From: Thomas Schmitt
Subject: Re: [Bug-xorriso] xorriso : FAILURE : Image size 2244690s exceeds free space on media -2036700157s
Date: Wed, 17 Aug 2011 08:18:23 +0200

Hi,

> I think the subject pretty much says it - I'm trying to write out to a very
> large disk array with ~4.5TB of free space.  I'm guessing this is a signed
> int wraparound problem,

Looks much like that.
I assume you experience this on Linux. In this case the number of bytes
is read 64 bit from statvfs(2).
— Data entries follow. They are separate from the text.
{"compound": "Ti3Se2Te4", "space_group": "P-6m2, hexagonal", "method": "r2SCAN+rVV10", "cell volume per atom [Å³ per atom]": 26.8}
{"compound": "Al3Mo5", "space_group": "Imm2", "method": "EAM (force field)", "remark": "doubtful: it relaxed to a cell whose proportions differ from the given one's by over 8%; without LO-TO splitting", "maximum zone-center phonon frequency (no LO-TO splitting) [cm^-1]": 306}
{"compound": "In3GaAl2As6", "space_group": "Cm, monoclinic", "system": "+2.4% biaxial strain in the (001) plane", "method": "vdW-DF-cx", "median of the optical transition energies [eV]": 3.085, "strain-induced change in total energy [meV/atom]": 9.042, "average in-plane stress (tensile positive) [GPa]": 2.319}
{"compound": "Ta3Mn2Ni", "space_group": "Cmmm, orthorhombic", "method": "PBEsol", "cell volume per atom [Å³ per atom]": 13.9}
{"compound": "LiZr2Mo", "space_group": "P4/mmm, tetragonal", "method": "WC", "density of states N(E) averaged over approximately E_F ± 0.2 eV [states/eV per atom]": 1.166, "mean Fermi velocity ⟨v_F⟩ [10⁵ m/s]": 2.738}
{"compound": "KNiO6I", "space_group": "P312, trigonal", "system": "+2.4% uniaxial strain along [0001]", "method": "SCAN", "remark": "doubtful", "electron effective mass [m_e]": 4.03}
{"compound": "Cr2FeN", "space_group": "P63/mmc", "method": "PBEsol", "remark": "without LO-TO splitting", "maximum zone-center phonon frequency (no LO-TO splitting) [cm^-1]": 661}
{"compound": "CrMn3", "space_group": "Pm-3m", "method": "MACE-MPA-0 (machine-learned potential)", "remark": "without LO-TO splitting", "maximum zone-center phonon frequency (no LO-TO splitting) [cm^-1]": 138}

First-principles data

Compound & Case & Method & Remark & Result \\
\hline
bare ruthenium(0001) & reaction SiH2(NEt2)2 → SiH2(NEt2)2* (between the inhibitors; SiH2(NEt2)2 = bis(diethylamino)silane) at a full inhibitor layer of (dimethylamino)trimethylsilane (bound by SiMe3(NMe2) → SiC5H14N* + ½ H2; 1.9 per nm²), cell footprint 1.57 nm² & rev-vdW-DF2//r²SCAN+rVV10 & not checked against measurements; other bonds change too; the inhibitors move aside, over an unknown barrier & final-state energy with products adsorbed, relative to reactants at infinite separation -1.32 eV \\
amorphous SiO2 with 4.1 OH per 100 Å² of surface & reaction O-H* + MoCl5 → O-MoCl4* + HCl at a full inhibitor layer of phenylphosphonic acid (bound by PhPO3H2 + OH* → PC6H6O3* + H2O; 3.4 per nm²), less one molecule per cell,, cell footprint 1.45 nm² & r²SCAN+rVV10 & not checked against measurements; one patch of a glass that a learned potential made; the slab has a lower form & ΔEr for non-interacting reactants going to non-interacting products 0.06 eV \\
the reaction CH3* → CH2* + H* on Co(0001) & - & r²SCAN+rVV10//rev-vdW-DF2 & not checked against measurements & surface reaction energy ΔE, each adsorbate in its own cell 0.29 eV \\
reaction Rh(acac)(CO)2* + O* → Rh(acac)(CO)* + CO2* on Rh(111) & acac: acetylacetonate & rev-vdW-DF2 & this method puts whole depositions too far uphill & surface reaction energy ΔE, each adsorbate in its own cell 0.83 eV \\
conversion of surface-bound MoCl4 and SiH3 into surface-bound MoCl3 and SiH3Cl on Mo(110) & - & rev-vdW-DF2 & this method puts whole depositions too far uphill & surface reaction energy ΔE, each adsorbate in its own cell 1.22 eV \\
organosilicate glass (SiCOH) with two methyl groups to three Si (modelled as Si27C18O45H54) & reaction Si-O + CH3OH → Si-OCH3 + H-O of one molecule with one Si-O bond, at one 1.62 Å bond picked as typical, with the attacked Si bonded to 3 O and 1 C, and the leaving O to 2 Si at an angle of 150° to the bond & rev-vdW-DF2 on r²SCAN+rVV10 geometries & the same calculation in r2SCAN+rVV10 missed its lab check on reaction energies; the glass is a bond-switching model & ΔEr with respect to the isolated gas molecule and the empty glass host (exothermic if < 0) 0.24 eV \\
surface decomposition of SiCl2I* to SiCl2* + I* on the Si termination of NiSi2(111) & - & r²SCAN+rVV10//rev-vdW-DF2 & not checked against measurements & surface reaction energy ΔE, each adsorbate in its own cell 0.03 eV \\
amorphous HfO2 with 6.7 OH per nm² & reaction O-H* + Ru(EtCp)2 → O-Ru(EtCp)* + EtCpH (Ru(EtCp)2 = bis(ethylcyclopentadienyl)ruthenium) at a full inhibitor layer of bis(dimethylamino)dimethylsilane (bound by SiMe2(NMe2)2 + H* → SiC4H12N* + C2H7N; 1.7 per nm²), 1.19 nm² cell & optB88-vdW//r²SCAN+rVV10 & not checked against measurements; a surface atom is drawn up, over an unknown barrier; one patch of a glass that a learned potential made & final-state energy with products adsorbed, relative to reactants at infinite separation 1.92 eV \\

{"formula": "tetragonal Rb2MgCl2Br2", "sg": "I4/mmm, tetragonal", "xc": "DFT-r2SCAN", "direction-averaged hole mass mh (harmonic mean) [m0]": 1.947, "polycrystalline shear modulus in the Voigt-Reuss-Hill approximation [GPa]": 10.15, "Hill Young's modulus EH [GPa]": 26.39, "elastic modulus C11 [GPa]": 43.13, "elastic modulus C12 [GPa]": 14.76}
{"formula": "C3H7NO2Se", "sg": "P212121", "case": "on the lattice of C3H7NO2S", "xc": "HSE12s", "calculated minimum direct band gap [eV]": 5.632}
{"formula": "monoclinic Zr6AlGa2N3", "sg": "C2/m, monoclinic", "xc": "r²SCAN+SOC", "electronic DOS in a window of about ±0.4 eV centered on the Fermi energy [states/eV per atom]": 0.360}
{"formula": "triclinic C8H7BrO2", "sg": "P-1, triclinic", "case": "under biaxial strain of +2% in the (001) plane, other dimensions fixed", "xc": "r²SCAN+D3(BJ)", "remark": "doubtful", "CBM effective mass [m0]": 6.76}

DFT results

monoclinic Sc4HfTiIr6 [C2/m, no. 12] by HSEsol -> density of states within about 0.4 eV of the Fermi energy 0.262 states/eV per atom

Calculated properties

At the HSE06 hybrid DFT level, HgSn2Pb3S6 in C2/m (on the lattice of Pb3Sn2HgSe6) shows a theoretical lowest direct band-gap energy E_dir of 1.100 eV.
According to HSE06+D3, ZnLaGeI in R-3m (+3.6% biaxial strain in the (0001) plane) has a theoretical lowest direct band-gap energy E_dir of 1.020 eV, a total energy per atom referenced to zero strain of 21.99 meV atom⁻¹ and an average in-plane normal stress (+ tensile, − compressive) of 3.152 GPa.
At the OFR2 level, Sb4SeSTe4 in Pm shows a theoretical lowest direct band-gap energy E_dir of 0.281 eV.
At the vdW-DF2 level, SnHf2GeO8 in I-4m2 (+2.25% shear strain between [110] and [001]) shows a theoretical lowest direct band-gap energy E_dir of 3.274 eV.
According to TM, Bi2ThLi2 in P-3m1 (at 3 GPa) has a theoretical lowest direct band-gap energy E_dir of 0.746 eV.
At the DFT-LDA level, ZrO2 in P4_2/nmc shows a theoretical lowest direct band-gap energy E_dir of 4.073 eV. Experimentally, ZrO2 (tetragonal, P42/nmc) has a smallest direct gap of 5.87 eV (film, nanostructure, 5 nm layers in Al2O3 nanolaminate, Al2O3 absorption subtracted, optical transmission and reflection).
According to r2SCAN+D3(BJ), C30H12O4 in P-1 (at 8 GPa) has a theoretical lowest direct band-gap energy E_dir of 1.243 eV. Experimentally, C30H12O4 (P-1) has an optical gap of 2.2 eV (film, UV-vis absorption onset).
At the HSE06 hybrid DFT level, RbKCs2Se6 in Cm shows a theoretical lowest direct band-gap energy E_dir of 1.871 eV.
According to HSE06 hybrid DFT, CdAg2GeSe3Te in Cm (+1% uniaxial strain along [100]) has a theoretical lowest direct band-gap energy E_dir of 0.728 eV, a total energy per atom referenced to zero strain of 0.385 meV atom⁻¹ and a uniaxial stress (tension positive) of 0.472 GPa.
At the rVV10 level, SiS2 in P21/c shows a theoretical lowest direct band-gap energy E_dir of 2.840 eV.
At the HSE06+D3 level, Kr in Im-3m shows a theoretical lowest direct band-gap energy E_dir of 8.642 eV and an energy relative to the face-centred cubic (fcc) structure of 4.28 meV atom⁻¹. In the lab, Kr (Fm-3m) shows a band gap of 11.6 eV (exciton series limit in absorption and reflection).
According to DFT (PBEsol), InF3 in R-3c (-2% biaxial strain in the (0001) plane) has a theoretical lowest direct band-gap energy E_dir of 4.228 eV. When unstrained InF3 (R-3c) is measured, the band gap is 8.2 eV.
According to HISS, Ge2H4O2SSe in Pc has a theoretical lowest direct band-gap energy E_dir of 4.098 eV and a hole eff. mass (directional harmonic avg.) of 1.171 m_0.
At the rev-vdW-DF2 level, SnPbS2 in Amm2 (on the lattice of PbSnSe2) shows a theoretical lowest direct band-gap energy E_dir of 0.984 eV.
According to r2SCAN meta-GGA, hexagonal GaInO3 in P6_3/mmc (+1.12% shear strain between [11-20] and [0001]) has a theoretical lowest direct band-gap energy E_dir of 2.402 eV. When unstrained GaInO3 (β-Ga2O3 type, C2/m) is measured, the band gap is 3.3 eV (approximate).
According to DD-r2SCANH, scheelite-type ZrSiO4 (at 4 GPa) has a theoretical lowest direct band-gap energy E_dir of 7.054 eV and a median optical transition energy of 12.48 eV.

Computed values

chalcopyrite BeGeN2, dysprosium at the germanium position, equilibrated with the crystal's decomposition phases
functional: r2SCAN with HSE06 band edges
remark: further charges may be stable
defect formation energy at mid-gap: 3.64 eV

NaLi₂CuBr₄ [No. 121], Cu-on-Li antisite defect (Cu_Li), in equilibrium with the host's decomposition products
functional: r2SCAN+rVV10 with HSE06 band edges
defect formation energy at mid-gap: 0.11 eV

Y₂TeSe₂ [No. 71], native Y interstitial (Yᵢ), optimal growth conditions for forming the defect
functional: r2SCAN+rVV10 with HSE06 band edges
remark: further charges may be stable
defect formation energy at mid-gap: -0.95 eV

pyrite-type platinum diphosphide [No. 205], Si incorporated on the P sublattice (Si_P), optimal growth conditions for forming the defect
functional: r2SCAN with HSE06 band edges
defect formation energy at mid-gap: -0.01 eV

SrCaMgSbAs [No. 36], O incorporated on the Sb sublattice (O_Sb), optimal growth conditions for forming the defect
functional: r2SCAN+rVV10 with HSE06 band edges
defect formation energy at mid-gap: 2.81 eV

β-gallium(III) oxide [No. 12], Cu incorporated on the Ga sublattice (Cu_Ga), 4i site at (0.34, 0, 0.19), under the growth conditions most favorable for the defect
functional: r2SCAN with HSE06 band edges
remark: further charges may be stable
defect formation energy at mid-gap: 1.00 eV

BiCdS₂Br [No. 12], Sn incorporated on the Bi sublattice (Sn_Bi), optimal growth conditions for forming the defect
functional: r2SCAN with HSE06 band edges
remark: further charges may be stable
defect formation energy at mid-gap: 0.53 eV

Bi₂PdZrO₆ [No. 5], Zr-on-Pd antisite defect (Zr_Pd), optimal growth conditions for forming the defect
functional: r2SCAN with HSE06 band edges
remark: further charges may be stable
defect formation energy at mid-gap: 1.78 eV

Ba₄RhSbO₈ [No. 65], vacant Ba site (Va_Ba), 4j position, fractional coordinates 0, 0.14, 0.5, at the defect's most favourable allowed chemical potentials
functional: r2SCAN with HSE06 band edges
remark: further charges may be stable
defect formation energy at mid-gap: 1.99 eV

Tb₇RhI₁₂ [No. 148], vacant I site (Va_I), 18f site at (0.02, 0.59, 0.16), most favorable growth conditions for the defect
functional: r2SCAN+rVV10 with HSE06 band edges
remark: further charges may be stable
defect formation energy at mid-gap: 1.36 eV

Ba3(BO3)As [P63/mmc], As vacancy, in the growth that favours it most
functional: r2SCAN with HSE06 band edges
remark: further charges may be stable
defect formation energy at mid-gap: 0.46 eV

scandium(III) selenide [No. 70], Hf incorporated on the Sc sublattice (Hf_Sc), Wyckoff site 16g, x = 0.12, y = 0.12, z = 0.04, growth conditions minimizing the defect's E_form
functional: r2SCAN with HSE06 band edges
remark: further charges may be stable
defect formation energy at mid-gap: -0.63 eV

Cs₃Tb₂DyS₆ [No. 12], Ba incorporated on the Cs sublattice (Ba_Cs), Wyckoff site 4g, x = 0, y = 0.33, z = 0, growth conditions minimizing the defect's E_form
functional: r2SCAN+rVV10 with HSE06 band edges
defect formation energy at mid-gap: -0.46 eV

In₆MoO₁₂ [No. 148], vacant O site (Va_O), 18f site at (0.02, 0.18, 0.88), most favorable growth conditions for the defect
functional: r2SCAN with HSE06 band edges
remark: further charges may be stable
defect formation energy at mid-gap: -1.38 eV

monoclinic aluminium niobate, vacant O site (Va_O), 4i site at (0.37, 0, 0.81), under the growth conditions most favorable for the defect
functional: r2SCAN with HSE06 band edges
defect formation energy at mid-gap: -0.14 eV

barium hexafluorogermanate [No. 166], vacant F site (Va_F), optimal growth conditions for forming the defect
functional: r2SCAN with HSE06 band edges
defect formation energy at mid-gap: 0.57 eV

La$_{2}$Al$_{7}$ [P-3m1, No. 164]
functional: r2SCAN
bulk modulus B: 73 GPa

C$_{18}$H$_{13}$NO$_{2}$ [P-1, No. 2]
functional: r2SCAN+rVV10
energy separation between the two highest valence bands: 0.30 eV

Ba4SrAl5Ge [P-6m2]
functional: r2SCAN
reflectivity for light of wavelength 450 nm: 47 %
reflectivity for light of wavelength 550 nm: 52 %
reflectivity for light of wavelength 633 nm: 53 %
reflectivity for light of wavelength 650 nm: 53 %

CeYBr$_{5}$ [P2$_{1}$/m, No. 11]
functional: r2SCAN+rVV10
electron effective mass along [010]: 4.1 m₀

Ba$_{8}$IrAg$_{2}$ [C2/m, No. 12]
functional: r2SCAN+rVV10
total spin magnetization with SOC: 0.93 μB per formula unit

YIrGa$_{4}$ [Cmcm, No. 63]
functional: r2SCAN
ε$_{2}$^inter(3 eV): 17
ε$_{2}$^inter(5 eV): 7.6

RbPoO$_{2}$(OH) [P-1, No. 2]
functional: HSE06
calculated minimum direct band gap: 4.79 eV
calculated SOC-corrected band gap: 4.06 eV
calculated lowest direct energy gap with spin–orbit effects: 4.43 eV

La$_{2}$PdZn$_{7}$ [P-4m2, No. 115]
functional: r2SCAN
average Bader charge of La: 1.52 e
average Bader charge of Pd: -0.86 e
average Bader charge of Zn: -0.31 e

| compound | symmetry | system | theory | volume [Å³/atom] | experiment |
|---|---|---|---|---|---|
| D022 Al3Ti | - | 6 GPa | PBE | 15.1 | - |
| B1 SY | - | - | PBE | 21.1 | volume = 20.65 Å³/atom (diffraction) |
| rhombohedral BiTe2Tl | R-3m | - | LDA | 32.3 | - |
| tetragonal Ru2TaTi | P4/mmm | - | MACE-MPA-0 (machine-learned potential) | 15.2 | - |
| wurtzite InP | P63mc | - | GFN1-xTB (tight binding) | 26.7 | InP (F-43m): volume = 25.03 Å³/atom (diffraction) |
| α-GeTe | R3m | at 2 GPa | MACE-MPA-0 (machine-learned potential) | 26.6 | GeTe (Fm-3m) at ambient pressure: volume = 26.81 Å³/atom (diffraction) |
| cubic CaF2 | Fm-3m | 20 GPa | PET-MAD-S 1.6 (machine-learned potential) | 11.5 | CaF2 (Fm-3m) at ambient pressure: volume = 13.58 Å³/atom (diffraction) |
| diamond cubic Sn | - | uniaxially strained by -1.6% along [110] | GFN1-xTB (tight binding) | 34.2 | unstrained Sn (Fd-3m): volume = 34.19 Å³/atom (diffraction) |
| NbPt | P63/mmc | - | r²SCAN | 19.0 | - |
| tetragonal CdS2Zn | P-4m2 | (001) biaxial strain, ε = +1.2% | RPBE | 24.0 | - |
| ZrAl | P4/mmm | - | PBE | 19.3 | - |
| rock-salt SrS | Fm-3m | -0.75% biaxial strain in the (001) plane | r²SCAN | 27.3 | unstrained SrS (Fm-3m): volume = 27.26 Å³/atom (diffraction) |
| trigonal Si3Sn | P3m1 | (0001) biaxial strain, ε = -1% | PBE | 23.5 | - |
| B1 BaTe | - | 1 GPa | PET-OMAD-S (machine-learned potential) | 40.6 | BaTe (Fm-3m) at ambient pressure: volume = 42.62 Å³/atom (diffraction) |
| blue gold (AuIn2) | - | 3 GPa | optB88-vdW | 23.9 | AuIn2 (Fm-3m) at ambient pressure: volume = 22.91 Å³/atom (diffraction) |
| quartz (O2Si) | P3121 | (0001) biaxial strain, ε = +0.5% | PBE | 13.5 | unstrained O2Si (P3221): volume = 12.55 Å³/atom (diffraction) |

Simulation summary

In3GaN4 [P-43m, No. 215] by PBE (remark: doubtful) => Voigt–Reuss–Hill shear modulus 59.26 GPa, isotropic Young's modulus in the Voigt–Reuss–Hill (VRH) scheme 154.5 GPa, polycrystalline Poisson's ratio ν (Hill average) 0.304, Vickers hardness (empirical model) 8.949 GPa, longitudinal acoustic velocity (polycrystalline average) 5.671 km/s, aggregate shear-wave velocity VS 3.011 km/s
HfZrC [Pmn2_1, No. 31], Ta_Hf, 1 in 8 by PET-MAD-S 1.6 (machine-learned potential) => ΔE_sub 0.1 eV
Ta2WMoSi8 [Cmm2], (010) surface, 12.0 Å film by PBE => work function 4.3 eV
PtNiZn2, thin film exposing the (110) face, about 9 Å thick ({101} on the underlying tetragonal axes), with Co for the outermost Ni by RPBE (remark: doubtful) => electronic DOS in a window of about ±0.2 eV centered on the Fermi energy 0.694 states/eV per atom, spin polarization near the Fermi level -43.95 %, largest on-site spin moment 1.574 μ_B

DFT results

Formula; Space group; Method; Result
Ag2TiTe3; C2/m; HSE06 hybrid DFT; computed band gap 0.62 eV
Pd3Cu2Au7; Fmmm; r2SCAN meta-GGA; "plasma frequency 6.80 eV; rms Fermi velocity 9.69 ×10⁵ m/s; resistivity times mean free path 10.7 ×10⁻¹⁶ Ω m²; lowest plasma frequency 6.61 eV; highest plasma frequency 6.98 eV; resistivity times mean free path along best axis 10.1 ×10⁻¹⁶ Ω m²"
Simulation summary

Compound  Space group  Method  Volume [Å³/atom]
Cu4Ge2SeSTe4  Cm  DFT-PBEsol  23.8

Calculated properties

With self-consistent phonons (a learned potential corrected by r²SCAN+U, on DFT's structure as the potential relaxed it when warm), we obtain for potassium niobium tungsten oxide (KNbWO$_6$) in Ima2 a SCPH vibrational Helmholtz free energy at T = 600 K (r2SCAN+U-corrected ML potential) of -58.5 meV/atom, a V(600 K) from SCPH with an r2SCAN+U-corrected interatomic potential of 15.74 Å³/atom and a σ (anharmonicity, 600 K, SCPH, r²SCAN+U-corrected potential) of 0.39.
Crystal  Space group  System  Theory  Remark  E_vac − EF [eV]
(010)-oriented Co2 Ni3 Pt1 surface  Amm2  5.1 Å thin film  HSEsol  doubtful: the run may have ended in a false, metastable or unconverged electronic or spin state  4.53
(110)-oriented As2 S1 Sc6 surface  C2/m  7.0 Å thin film  optPBE-vdW  -  3.60
(001)-oriented Cu2 In1 surface  Cmcm  8.5 Å thin film  HSE06  doubtful  4.37
Hf1 Nb1 S6 Zr1  P312  freestanding sheet, 4-layer slab  r2SCAN+D3(BJ)  -  5.47
TiMo8  C2/m  (100) surface, 6.0 Å film  PBEsol  -  4.05
Sc3 Se1 Si1  -  film, in (100) orientation,, ≈15-Å-thick layer with the outermost Sc substituted by Ga, indices in the ordered crystal's lattice basis  r2SCAN  -  4.61
(110)-oriented Al1 Zr4 surface  I4/m  9.9 Å thin film  vdW-DF3-opt1  -  3.55
CoSe2 (cobalt diselenide)  -  film, in (001) orientation,, thickness ~10 Å, Te replacing the outermost Se atoms  WC  -  4.91
Y6PdBi2  P-62m  (10-10) surface, 21.7 Å film  PBEsol  -  3.21
(11-20)-oriented C3 Hf1 Nb1 W1 surface  P3m1  7.9 Å thin film  vdW-DF2  -  4.30
(11-20)-oriented Ge1 S2 Sc3 surface  P-3m1  5.6 Å thin film  PBEsol  -  3.75
V5Si  Cmmm  (100) surface, 8.1 Å film  r2SCAN  -  4.87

The number is then stored as 64 bit.
Before writing it is divided by 2048 and stuffed into a signed 32 bit
integer, which then is compared against the predicted image size.


> are there any switches to skip the free space check
> or otherwise get me past this?

You may hide the target by writing to a pipe.

  xorriso -outdev - ... | cat >target_image.iso

But this will only work for single session or with explicitely obtained
Next-Writable-Address numbers as is tradition with mkisofs+cdrecord.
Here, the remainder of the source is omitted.